TO DO:
According to the review of Ox Bar & Hearth, from which country was the restaurant's Mibrasa charcoal oven imported?

TEXT SHOWN section start

A friend once said to me she could taste any dish and tell if it was properly salted. While this person has a terrific palate, her comment sounded weirdly absolute at the time and maybe even a little smug. Salt is a matter of personal taste, right? Just ask my spouse.
That said, some cooks are so skilled at knowing when and how to season their dishes that they can make you forget about salt altogether, and John Asbaty is one. He cooks with such an assured hand that you don’t notice its presence, and ingredients leave his kitchen tasting more fully of themselves.
At Lincoln Park’s Ox Bar & Hearth, which he owns with Alain Uy, Asbaty prepares an earnest farm-to-table menu from an open kitchen. The ingredients come from local producers whenever possible — even the cocktail menu will draw your attention to the mix of spirits in its Negroni riff, all distilled in the Midwest. That ain’t nothing compared with the veggies. Ask this chef about the provenance of a carrot, and you’re suddenly on a first-name basis with the farmer.
Good thing Asbaty also walks the walk. There’s no “secret” to his roast half chicken, other than that he seasons it well in advance of service, then cooks it over a hearth with adjustable-height grates so that the skin crisps while the juices stay intact. It’s a modest miracle. You want beef fat wedge fries with this, some of Whoosie Whatsit’s rainbow carrots, and a bottle of (natch) Michigan wine. The food at Ox Bar, forthright and easy to love, will draw you in, though you’ll also need to bring patience for a service staff still learning to coalesce.

A journeyman local chef, Asbaty first met Uy more than 20 years ago at Evanston’s groundbreaking Trio, where they worked under Grant Achatz. The two crossed paths again at Hogsalt’s 3 Arts Club Café inside Restoration Hardware. Talk about diverse résumés.
Their restaurant occupies the former space of the Golden Ox, a venerable German restaurant that closed in the early 2000s after nearly 80 years. Those of us with shallower roots in Chicago might better remember this location as Burger Bar Chicago. It has been refurbished with the Neighborhood Restaurant Starter Pack: clangy tile, mahogany-stained tables, tautly padded leatherette booths, muddy light, and no soundproofing. The front bar has an awkward space where guests congregate by the host stand and cut off flow like a tourniquet.
Get past this blockage and you’re in a long dining room extending past that gorgeous showcase kitchen that includes a wood-fired hearth, a Mibrasa charcoal oven imported from Spain, a whole-log smoker, and enough space that you can admire the cooks mindfully going through their paces. Rev up your shouty voices and settle into a menu that is actually built for sharing. No three pieces of raw fish for four people, no entrées with microswirls of sauce. Here, the food comes out family-style: mostly dips and spreads to start, then simply presented pieces of meat and fish and big platters of seasonal vegetables that steal the show.

TEXT SHOWN section end
PROVIDED DATA section start

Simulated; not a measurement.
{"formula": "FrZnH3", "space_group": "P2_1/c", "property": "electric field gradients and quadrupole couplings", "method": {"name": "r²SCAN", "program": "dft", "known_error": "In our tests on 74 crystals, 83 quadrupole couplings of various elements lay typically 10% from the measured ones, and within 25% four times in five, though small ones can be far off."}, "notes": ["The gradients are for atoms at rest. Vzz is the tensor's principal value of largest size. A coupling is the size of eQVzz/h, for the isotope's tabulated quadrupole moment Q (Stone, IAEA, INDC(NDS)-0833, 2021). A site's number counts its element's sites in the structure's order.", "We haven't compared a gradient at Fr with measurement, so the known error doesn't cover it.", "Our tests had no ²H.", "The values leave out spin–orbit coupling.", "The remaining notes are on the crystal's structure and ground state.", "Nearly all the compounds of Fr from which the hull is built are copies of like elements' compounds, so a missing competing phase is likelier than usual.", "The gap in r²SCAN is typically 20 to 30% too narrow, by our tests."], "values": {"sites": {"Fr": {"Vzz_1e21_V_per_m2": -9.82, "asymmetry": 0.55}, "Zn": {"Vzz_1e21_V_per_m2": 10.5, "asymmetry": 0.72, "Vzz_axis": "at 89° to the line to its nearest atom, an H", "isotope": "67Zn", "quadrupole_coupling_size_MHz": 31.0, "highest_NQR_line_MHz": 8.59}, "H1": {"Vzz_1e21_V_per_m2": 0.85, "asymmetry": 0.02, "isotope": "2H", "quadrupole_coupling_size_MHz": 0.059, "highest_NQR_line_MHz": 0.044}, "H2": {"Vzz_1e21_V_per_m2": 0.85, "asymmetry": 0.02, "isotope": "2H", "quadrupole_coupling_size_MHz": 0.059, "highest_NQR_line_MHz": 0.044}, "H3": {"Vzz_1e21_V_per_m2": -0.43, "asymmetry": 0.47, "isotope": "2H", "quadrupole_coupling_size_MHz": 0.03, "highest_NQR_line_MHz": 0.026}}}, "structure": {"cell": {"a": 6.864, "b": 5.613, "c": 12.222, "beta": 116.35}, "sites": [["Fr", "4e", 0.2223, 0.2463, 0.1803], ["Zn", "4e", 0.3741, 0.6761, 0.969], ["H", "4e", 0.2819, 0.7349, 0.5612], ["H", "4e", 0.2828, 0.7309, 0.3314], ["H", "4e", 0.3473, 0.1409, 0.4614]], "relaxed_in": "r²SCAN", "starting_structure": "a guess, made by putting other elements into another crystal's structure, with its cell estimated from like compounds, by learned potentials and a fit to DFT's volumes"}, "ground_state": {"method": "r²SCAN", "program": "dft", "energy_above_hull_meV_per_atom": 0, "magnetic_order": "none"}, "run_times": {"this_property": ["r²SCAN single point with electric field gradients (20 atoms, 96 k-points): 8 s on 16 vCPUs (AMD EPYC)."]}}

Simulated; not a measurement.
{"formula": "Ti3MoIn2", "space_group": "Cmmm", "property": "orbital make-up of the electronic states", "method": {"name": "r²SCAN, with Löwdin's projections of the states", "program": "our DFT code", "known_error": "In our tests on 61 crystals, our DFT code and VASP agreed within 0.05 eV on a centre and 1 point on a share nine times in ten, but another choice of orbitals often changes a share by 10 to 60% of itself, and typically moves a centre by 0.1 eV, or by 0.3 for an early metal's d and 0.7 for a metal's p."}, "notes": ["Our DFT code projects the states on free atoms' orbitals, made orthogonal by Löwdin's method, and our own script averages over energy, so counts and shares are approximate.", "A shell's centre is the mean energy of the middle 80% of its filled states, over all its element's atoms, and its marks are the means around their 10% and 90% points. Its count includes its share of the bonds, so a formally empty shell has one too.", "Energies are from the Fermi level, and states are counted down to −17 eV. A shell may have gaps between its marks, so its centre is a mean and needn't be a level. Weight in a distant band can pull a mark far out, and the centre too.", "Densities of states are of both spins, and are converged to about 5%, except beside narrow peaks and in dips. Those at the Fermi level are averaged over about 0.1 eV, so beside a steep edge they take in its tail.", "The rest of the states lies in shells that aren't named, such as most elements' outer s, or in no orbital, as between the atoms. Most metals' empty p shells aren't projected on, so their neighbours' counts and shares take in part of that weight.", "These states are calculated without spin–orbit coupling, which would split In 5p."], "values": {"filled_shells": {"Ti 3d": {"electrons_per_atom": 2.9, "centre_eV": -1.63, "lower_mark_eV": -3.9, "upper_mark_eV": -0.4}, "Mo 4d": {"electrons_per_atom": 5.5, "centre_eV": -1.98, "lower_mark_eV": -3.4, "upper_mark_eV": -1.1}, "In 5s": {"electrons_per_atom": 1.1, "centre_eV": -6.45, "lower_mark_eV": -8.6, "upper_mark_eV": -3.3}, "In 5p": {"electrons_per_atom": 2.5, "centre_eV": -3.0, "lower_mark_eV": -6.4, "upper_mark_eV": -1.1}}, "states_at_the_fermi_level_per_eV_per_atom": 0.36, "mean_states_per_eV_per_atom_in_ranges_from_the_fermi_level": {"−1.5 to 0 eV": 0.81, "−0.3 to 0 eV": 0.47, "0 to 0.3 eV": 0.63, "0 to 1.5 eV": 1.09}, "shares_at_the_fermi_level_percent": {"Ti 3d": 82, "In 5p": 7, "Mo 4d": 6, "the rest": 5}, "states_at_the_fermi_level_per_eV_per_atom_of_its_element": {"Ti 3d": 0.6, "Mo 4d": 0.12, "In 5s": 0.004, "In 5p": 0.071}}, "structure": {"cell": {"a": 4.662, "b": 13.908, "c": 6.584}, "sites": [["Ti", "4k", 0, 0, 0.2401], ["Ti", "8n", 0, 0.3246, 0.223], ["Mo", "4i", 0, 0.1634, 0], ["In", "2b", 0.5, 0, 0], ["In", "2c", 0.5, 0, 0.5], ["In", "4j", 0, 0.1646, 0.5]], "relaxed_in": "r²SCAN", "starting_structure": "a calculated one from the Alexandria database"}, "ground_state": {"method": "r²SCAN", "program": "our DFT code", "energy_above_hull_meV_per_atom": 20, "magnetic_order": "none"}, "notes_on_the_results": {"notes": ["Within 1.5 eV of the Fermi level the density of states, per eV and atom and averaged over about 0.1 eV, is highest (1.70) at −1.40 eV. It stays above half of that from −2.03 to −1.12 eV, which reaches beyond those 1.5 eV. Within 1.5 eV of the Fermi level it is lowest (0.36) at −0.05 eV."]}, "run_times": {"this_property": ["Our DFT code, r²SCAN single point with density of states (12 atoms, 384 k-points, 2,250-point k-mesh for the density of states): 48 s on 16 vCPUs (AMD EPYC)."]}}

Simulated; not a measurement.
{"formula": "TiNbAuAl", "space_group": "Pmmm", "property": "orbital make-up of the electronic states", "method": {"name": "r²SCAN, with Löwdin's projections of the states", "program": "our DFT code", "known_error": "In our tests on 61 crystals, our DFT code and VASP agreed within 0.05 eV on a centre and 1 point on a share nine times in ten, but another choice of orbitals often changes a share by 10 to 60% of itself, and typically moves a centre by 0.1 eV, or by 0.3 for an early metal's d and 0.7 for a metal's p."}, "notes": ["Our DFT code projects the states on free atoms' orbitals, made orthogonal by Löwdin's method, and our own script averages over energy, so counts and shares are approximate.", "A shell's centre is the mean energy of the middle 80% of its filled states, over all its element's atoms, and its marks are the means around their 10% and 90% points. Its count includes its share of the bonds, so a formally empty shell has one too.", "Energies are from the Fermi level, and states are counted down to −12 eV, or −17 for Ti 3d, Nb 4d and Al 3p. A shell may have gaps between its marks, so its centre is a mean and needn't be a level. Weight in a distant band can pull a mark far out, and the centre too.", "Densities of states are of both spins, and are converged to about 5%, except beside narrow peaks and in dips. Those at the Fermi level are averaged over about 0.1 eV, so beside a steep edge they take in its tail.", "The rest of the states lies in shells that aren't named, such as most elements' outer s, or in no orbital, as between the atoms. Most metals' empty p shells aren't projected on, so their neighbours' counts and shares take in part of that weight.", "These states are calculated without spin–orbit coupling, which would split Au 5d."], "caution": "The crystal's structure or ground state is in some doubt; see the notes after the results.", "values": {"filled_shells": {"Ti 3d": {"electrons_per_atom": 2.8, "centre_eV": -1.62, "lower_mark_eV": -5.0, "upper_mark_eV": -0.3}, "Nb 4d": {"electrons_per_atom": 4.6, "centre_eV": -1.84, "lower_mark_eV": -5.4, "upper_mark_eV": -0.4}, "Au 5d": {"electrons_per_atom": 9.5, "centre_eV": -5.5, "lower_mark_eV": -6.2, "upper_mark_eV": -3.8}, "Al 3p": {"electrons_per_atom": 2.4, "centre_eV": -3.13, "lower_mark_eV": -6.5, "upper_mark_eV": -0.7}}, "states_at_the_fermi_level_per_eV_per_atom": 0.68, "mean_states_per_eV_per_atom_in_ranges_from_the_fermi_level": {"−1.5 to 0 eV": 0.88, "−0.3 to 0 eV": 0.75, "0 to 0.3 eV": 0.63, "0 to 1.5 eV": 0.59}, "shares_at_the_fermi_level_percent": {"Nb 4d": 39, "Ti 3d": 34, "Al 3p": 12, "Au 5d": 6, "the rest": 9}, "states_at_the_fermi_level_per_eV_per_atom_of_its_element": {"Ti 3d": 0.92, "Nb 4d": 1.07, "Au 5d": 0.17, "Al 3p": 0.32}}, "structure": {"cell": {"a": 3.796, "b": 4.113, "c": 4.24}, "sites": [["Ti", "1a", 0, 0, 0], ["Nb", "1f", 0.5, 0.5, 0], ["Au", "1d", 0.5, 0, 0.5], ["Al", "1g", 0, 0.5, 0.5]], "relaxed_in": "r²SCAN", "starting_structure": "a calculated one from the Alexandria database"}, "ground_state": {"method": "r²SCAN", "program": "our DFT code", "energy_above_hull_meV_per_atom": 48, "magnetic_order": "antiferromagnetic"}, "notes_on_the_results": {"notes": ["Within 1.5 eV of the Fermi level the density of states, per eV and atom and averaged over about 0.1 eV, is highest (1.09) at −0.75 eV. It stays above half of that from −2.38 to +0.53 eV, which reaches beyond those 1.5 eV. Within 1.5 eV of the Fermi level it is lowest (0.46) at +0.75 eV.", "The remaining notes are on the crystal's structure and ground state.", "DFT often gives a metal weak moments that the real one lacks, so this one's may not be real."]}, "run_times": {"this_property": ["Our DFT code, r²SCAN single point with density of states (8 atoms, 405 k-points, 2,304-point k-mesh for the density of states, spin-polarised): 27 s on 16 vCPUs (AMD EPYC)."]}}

PROVIDED DATA section end

ANSWER FOR THE TASK:
Spain